Task set →
1 - From the patch on exporting weights mid-training, list the path of every file named in the change summary that precedes the first "diff --git" line.
2 - According to the patch on exporting weights mid-training, what file name does the added "export" method use at the end of "outpath"?

Document segment →
########################################
From b105f6211ea1c642777720df5a85b6d3c997e8c2 Mon Sep 17 00:00:00 2001
From: mrq <mrq@ecker.tech>
Date: Sun, 20 Aug 2023 13:39:58 -0500
Subject: [PATCH] added ability to export weights mid-training to avoid CBT to
 yank the weights while the training script is running

---
 vall_e/engines/base.py  | 22 +++++++++++++++++++---
 vall_e/export.py        | 11 +----------
 vall_e/utils/trainer.py | 21 +++++++++++++++++++--
 3 files changed, 39 insertions(+), 15 deletions(-)

diff --git a/vall_e/engines/base.py b/vall_e/engines/base.py
index 5f11951..f820657 100755
--- a/vall_e/engines/base.py
+++ b/vall_e/engines/base.py
@@ -200,6 +200,9 @@ class Engines(dict[str, Engine]):
 		self._global_step = 0
 		self._micro_step = 0
 
+		for name, engine in self.items():
+			engine.name = name
+
 	@property
 	def global_step(self):
 		return self._global_step
@@ -218,6 +221,18 @@ class Engines(dict[str, Engine]):
 		for engine in self.values():
 			engine.dispatch_attribute(*args, **kwargs)
 
+	def export(self, userdata={}):
+		for name, engine in self.items():
+			outpath = cfg.ckpt_dir / name / "fp32.pth"
+			state_dict = {
+				"global_step": engine.global_step,
+				"micro_step": engine.micro_step,
+				'module': engine.module.state_dict(),
+			}
+			state_dict.update(userdata)
+			torch.save(state_dict, outpath)
+			print(f"Exported {name} to {outpath}")
+
 	def save_checkpoint(self, tag=None):
 		if not tag:
 			tag = cfg.trainer.save_tag
@@ -246,7 +261,7 @@ class Engines(dict[str, Engine]):
 						p.unlink()
 					d.rmdir()
 
-	def load_checkpoint(self, tag=None):
+	def load_checkpoint(self, tag=None, module_only=False):
 		if not tag:
 			tag = cfg.trainer.load_tag
 
@@ -256,8 +271,9 @@ class Engines(dict[str, Engine]):
 				tag=tag,
 				load_dir=load_dir,
 				load_module_strict=cfg.trainer.strict_loading,
-				load_optimizer_states=cfg.trainer.load_states,
-				load_lr_scheduler_states=cfg.trainer.load_states,
+				load_optimizer_states=False if module_only else cfg.trainer.load_states,
+				load_lr_scheduler_states=False if module_only else cfg.trainer.load_states,
+				load_module_only=module_only,
 			)
########################################
Given data →
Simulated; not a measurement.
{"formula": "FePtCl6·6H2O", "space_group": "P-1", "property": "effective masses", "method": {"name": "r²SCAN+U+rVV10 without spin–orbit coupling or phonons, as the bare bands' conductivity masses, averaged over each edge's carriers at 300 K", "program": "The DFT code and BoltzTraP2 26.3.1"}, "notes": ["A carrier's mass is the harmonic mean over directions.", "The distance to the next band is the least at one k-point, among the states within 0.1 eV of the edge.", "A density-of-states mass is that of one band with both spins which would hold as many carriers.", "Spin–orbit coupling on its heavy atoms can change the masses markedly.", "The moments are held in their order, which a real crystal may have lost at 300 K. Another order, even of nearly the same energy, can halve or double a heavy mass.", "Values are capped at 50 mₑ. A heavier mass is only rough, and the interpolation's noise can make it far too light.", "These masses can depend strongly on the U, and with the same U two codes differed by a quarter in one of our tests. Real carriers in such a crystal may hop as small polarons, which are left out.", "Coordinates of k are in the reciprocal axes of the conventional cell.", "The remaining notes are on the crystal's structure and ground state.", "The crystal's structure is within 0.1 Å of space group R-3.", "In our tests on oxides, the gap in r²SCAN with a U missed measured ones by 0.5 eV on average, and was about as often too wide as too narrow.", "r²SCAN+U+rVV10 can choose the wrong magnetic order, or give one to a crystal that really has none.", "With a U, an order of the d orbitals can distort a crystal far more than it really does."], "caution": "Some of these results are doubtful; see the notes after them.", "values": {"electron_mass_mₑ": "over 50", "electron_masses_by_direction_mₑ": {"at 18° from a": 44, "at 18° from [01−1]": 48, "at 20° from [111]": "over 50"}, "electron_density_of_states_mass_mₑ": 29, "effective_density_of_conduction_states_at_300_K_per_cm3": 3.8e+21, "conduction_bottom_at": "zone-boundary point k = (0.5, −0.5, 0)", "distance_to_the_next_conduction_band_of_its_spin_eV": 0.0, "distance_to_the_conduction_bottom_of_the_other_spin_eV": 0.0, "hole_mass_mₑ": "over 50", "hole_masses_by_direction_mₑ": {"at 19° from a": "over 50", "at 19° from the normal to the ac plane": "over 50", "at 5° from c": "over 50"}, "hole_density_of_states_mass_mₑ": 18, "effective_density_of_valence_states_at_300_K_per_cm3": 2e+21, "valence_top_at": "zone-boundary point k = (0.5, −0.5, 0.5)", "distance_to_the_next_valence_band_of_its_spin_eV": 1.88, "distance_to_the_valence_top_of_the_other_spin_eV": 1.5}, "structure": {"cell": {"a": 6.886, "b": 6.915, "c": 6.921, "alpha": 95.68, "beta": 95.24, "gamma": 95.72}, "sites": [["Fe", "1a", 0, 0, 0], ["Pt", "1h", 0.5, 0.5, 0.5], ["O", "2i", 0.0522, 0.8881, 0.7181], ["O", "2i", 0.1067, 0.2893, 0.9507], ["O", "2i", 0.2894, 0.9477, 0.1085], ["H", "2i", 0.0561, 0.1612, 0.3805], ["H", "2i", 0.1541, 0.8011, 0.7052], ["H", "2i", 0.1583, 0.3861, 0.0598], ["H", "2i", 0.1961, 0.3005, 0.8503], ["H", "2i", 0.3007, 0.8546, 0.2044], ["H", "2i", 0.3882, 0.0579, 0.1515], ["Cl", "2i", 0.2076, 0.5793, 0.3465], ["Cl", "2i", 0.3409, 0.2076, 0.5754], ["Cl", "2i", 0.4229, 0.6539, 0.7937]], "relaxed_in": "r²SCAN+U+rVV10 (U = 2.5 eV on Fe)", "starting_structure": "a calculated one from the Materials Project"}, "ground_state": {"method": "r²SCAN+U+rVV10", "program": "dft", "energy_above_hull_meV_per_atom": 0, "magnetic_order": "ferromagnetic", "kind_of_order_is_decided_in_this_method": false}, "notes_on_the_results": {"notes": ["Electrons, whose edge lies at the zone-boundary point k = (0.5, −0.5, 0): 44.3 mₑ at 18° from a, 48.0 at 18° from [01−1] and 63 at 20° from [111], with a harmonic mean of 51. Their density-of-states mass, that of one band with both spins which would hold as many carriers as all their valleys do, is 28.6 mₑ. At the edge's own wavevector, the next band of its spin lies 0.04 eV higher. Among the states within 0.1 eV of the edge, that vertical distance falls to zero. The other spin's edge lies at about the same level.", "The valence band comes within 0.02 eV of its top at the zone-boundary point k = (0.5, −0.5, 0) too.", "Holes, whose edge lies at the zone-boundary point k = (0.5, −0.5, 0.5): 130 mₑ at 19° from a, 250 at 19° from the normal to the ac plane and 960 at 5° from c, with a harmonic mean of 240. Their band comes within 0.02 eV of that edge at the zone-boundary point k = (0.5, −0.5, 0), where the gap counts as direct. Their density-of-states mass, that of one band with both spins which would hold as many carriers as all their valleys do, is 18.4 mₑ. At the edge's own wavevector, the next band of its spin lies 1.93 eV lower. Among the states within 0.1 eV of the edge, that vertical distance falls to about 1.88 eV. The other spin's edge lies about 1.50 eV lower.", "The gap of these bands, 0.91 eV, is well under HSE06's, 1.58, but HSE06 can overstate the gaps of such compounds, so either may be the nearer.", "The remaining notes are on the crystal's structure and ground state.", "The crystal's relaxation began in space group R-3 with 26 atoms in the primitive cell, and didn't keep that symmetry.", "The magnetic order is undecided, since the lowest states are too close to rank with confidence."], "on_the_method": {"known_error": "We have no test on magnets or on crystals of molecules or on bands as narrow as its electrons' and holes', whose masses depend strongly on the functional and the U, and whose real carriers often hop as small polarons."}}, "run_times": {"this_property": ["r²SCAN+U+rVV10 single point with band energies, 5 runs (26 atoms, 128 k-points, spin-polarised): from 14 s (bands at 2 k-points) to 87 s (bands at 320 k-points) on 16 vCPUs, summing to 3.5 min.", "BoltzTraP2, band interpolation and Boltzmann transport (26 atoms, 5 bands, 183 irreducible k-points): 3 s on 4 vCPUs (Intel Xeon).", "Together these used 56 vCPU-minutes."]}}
########################################
Answer section →
1 -
- vall_e/engines/base.py
- vall_e/export.py
- vall_e/utils/trainer.py

2 - fp32.pth